Despite my taking lessons with some truly legendary jazz pianists, and my preference for Bill Evans over Beethoven, my limited pianistic talents were stronger in the classical arena. My “serious” music studies during my high school years were at the Westchester Conservatory, but it was Roland Hanna who introduced me to the music of Scriabin. “I can’t play jazz,” I said frequently. “It’s all the same,” Roland would say. Then he’d ask, “What are you working on?” Sitting at the piano in his 72nd street studio, I’d play whatever it was, maybe a Chopin Nocturne or a Brahms Rhapsody. Roland would stroke his chin, nudge me to the edge of the bench and re-interpret the piece, proving that jazz or classical, it’s all music with which you could do as you felt. He could play anything, classical or jazz, bop, swing or out-to-lunch. I cherish, too, the memory of those nights at Bradley’s where he often played solo. It’s his solo recordings that are my favorites, especially his first solo album, Sir Elf, with “Bye Bye Blackbird.” I think some Japanese company released a CD, but, alas, I can’t find it. My Hanna collection currently includes his solo concert at Maybeck Hall, the Duke Ellington Piano Solos, Tributaries: Reflections on Tommy Flanagan, Solo: Round Midnight which I think is no longer available, and one ensemble recording Sir Roland Hanna Quartet Plays Gershwin.

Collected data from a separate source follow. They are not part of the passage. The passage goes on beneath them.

DFT results

CuBeAlSi2S7 (No. 144) | r2SCAN | ρ 2.45 g/cm^3 | energy relative to competing phases 87 meV atom⁻¹ | E_coh 4.26 eV/atom
BiAl0.25Ga0.75O3/KTa0.75Nb0.25O3 interface grown on SrTiO3(001) | a dielectric-dependent hybrid with spin–orbit coupling (remark: this method failed a lab check: barrier for electrons) | electron barrier from the first layer into the second layer -0.362 eV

{"compound": "GaCl3/Ir(111), clean surface", "system": "coverage 0.98 per nm², reacted: split into GaCl2 (on Ir) and Cl (on Ir), 1 Ga-Cl bond opened", "method": "rev-vdW-DF2", "remark": "the same calculation in r2SCAN+rVV10 missed its lab check; counts from the monomer, though the vapour can be largely dimers; other products may be lower", "reactive adsorption energy from the gas (negative if exothermic) [eV]": -2.38}
{"compound": "Ta(NMe2)5 adsorbed on amorphous SiO2 with 4.1 OH per nm²", "system": "coverage 0.69 per nm², reacted: TaC10H31N5 (with H from the surface, on O)", "method": "HSE06-D3//r2SCAN+rVV10", "remark": "the same calculation in r2SCAN+rVV10 missed its lab check; one small patch, and a learned potential made the glass; the surface is metastable, as it has a lower form; other products may be lower", "reactive adsorption energy from the gas (negative if exothermic) [eV]": -2.14}
{"compound": "ZrCp(NMe2)3 adsorbed on bare Ti(0001)", "system": "coverage 0.84 per nm², reacted: split into ZrC9H15N2 (on Ti), 4 × H (on Ti) and C2H4N (on Ti), 1 Zr-N and 4 C-H bonds opened", "method": "rev-vdW-DF2", "remark": "the same calculation in r2SCAN+rVV10 missed its lab check; the program warned about an electronic state; other products may be lower", "reactive adsorption energy from the gas (negative if exothermic) [eV]": -9.52}
{"compound": "AlMe3 adsorbed on bare Nb(110)", "system": "coverage 0.81 per nm², reacted: split into AlC2H6 (on Nb) and CH3 (on Nb), 1 Al-C bond opened", "method": "rev-vdW-DF2", "remark": "the same calculation in r2SCAN+rVV10 missed its lab check; counts from the monomer, though the vapour can be largely dimers; other products may be lower", "reactive adsorption energy from the gas (negative if exothermic) [eV]": -2.15}
{"compound": "ZnMe2 adsorbed on bare NiAl(110)", "system": "coverage 1.08 per nm², reacted: split into ZnCH3 (on Al and Ni) and CH3 (on Al and Ni), 1 Zn-C bond opened", "method": "rev-vdW-DF2", "remark": "the same calculation in r2SCAN+rVV10 missed its lab check; other products may be lower", "reactive adsorption energy from the gas (negative if exothermic) [eV]": -1.11}
{"compound": "CF2 on an amorphous HfO2 film surface with [OH] = 6.7 nm⁻²", "system": "coverage 0.84 per nm², reacted: CHF2 (with H from the surface, on Hf and O)", "method": "HSE06-D3//r2SCAN+rVV10", "remark": "not checked against measurements; one small patch, and a learned potential made the glass; other products may be lower", "reactive adsorption energy from the gas (negative if exothermic) [eV]": -3.02}
{"compound": "CO adsorbed on Si(100)-(2×1), with one NH2 and one H on each dimer, and every NH2 on the same side of the row", "system": "coverage 0.85 per nm², reacted: CH2NO (with NH2 from the surface, on Si)", "method": "ωB97M-V//r2SCAN+rVV10", "remark": "not checked against measurements; other products may be lower", "reactive adsorption energy from the gas (negative if exothermic) [eV]": -0.41}
{"compound": "acetylacetone (enol) adsorbed on hydroxylated wurtzite ZnO(0001), with 5.6 bridging OH per nm²", "system": "coverage 0.92 per nm², reacted: split into C5H7O2 (on Zn) and H (on O), 1 O-H bond opened", "method": "rev-vdW-DF2//r2SCAN+rVV10", "remark": "not checked against measurements; the slab has an unscreened polarization field; other products may be lower", "reactive adsorption energy from the gas (negative if exothermic) [eV]": -1.78}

I also miss Paul Desmond, Zoot Sims, Etta Jones, Art Farmer, Thad Jones, and Sweets Edison, to name just a few. If you want to know about my Desmond reminiscences you’ll have to read Take Five, the fantastic biography by Doug Ramsey a/k/a Mr. Rifftides. (I’m on pages 264, 296-7). And I’ll save these other memories for another evening when nostalgia strikes again.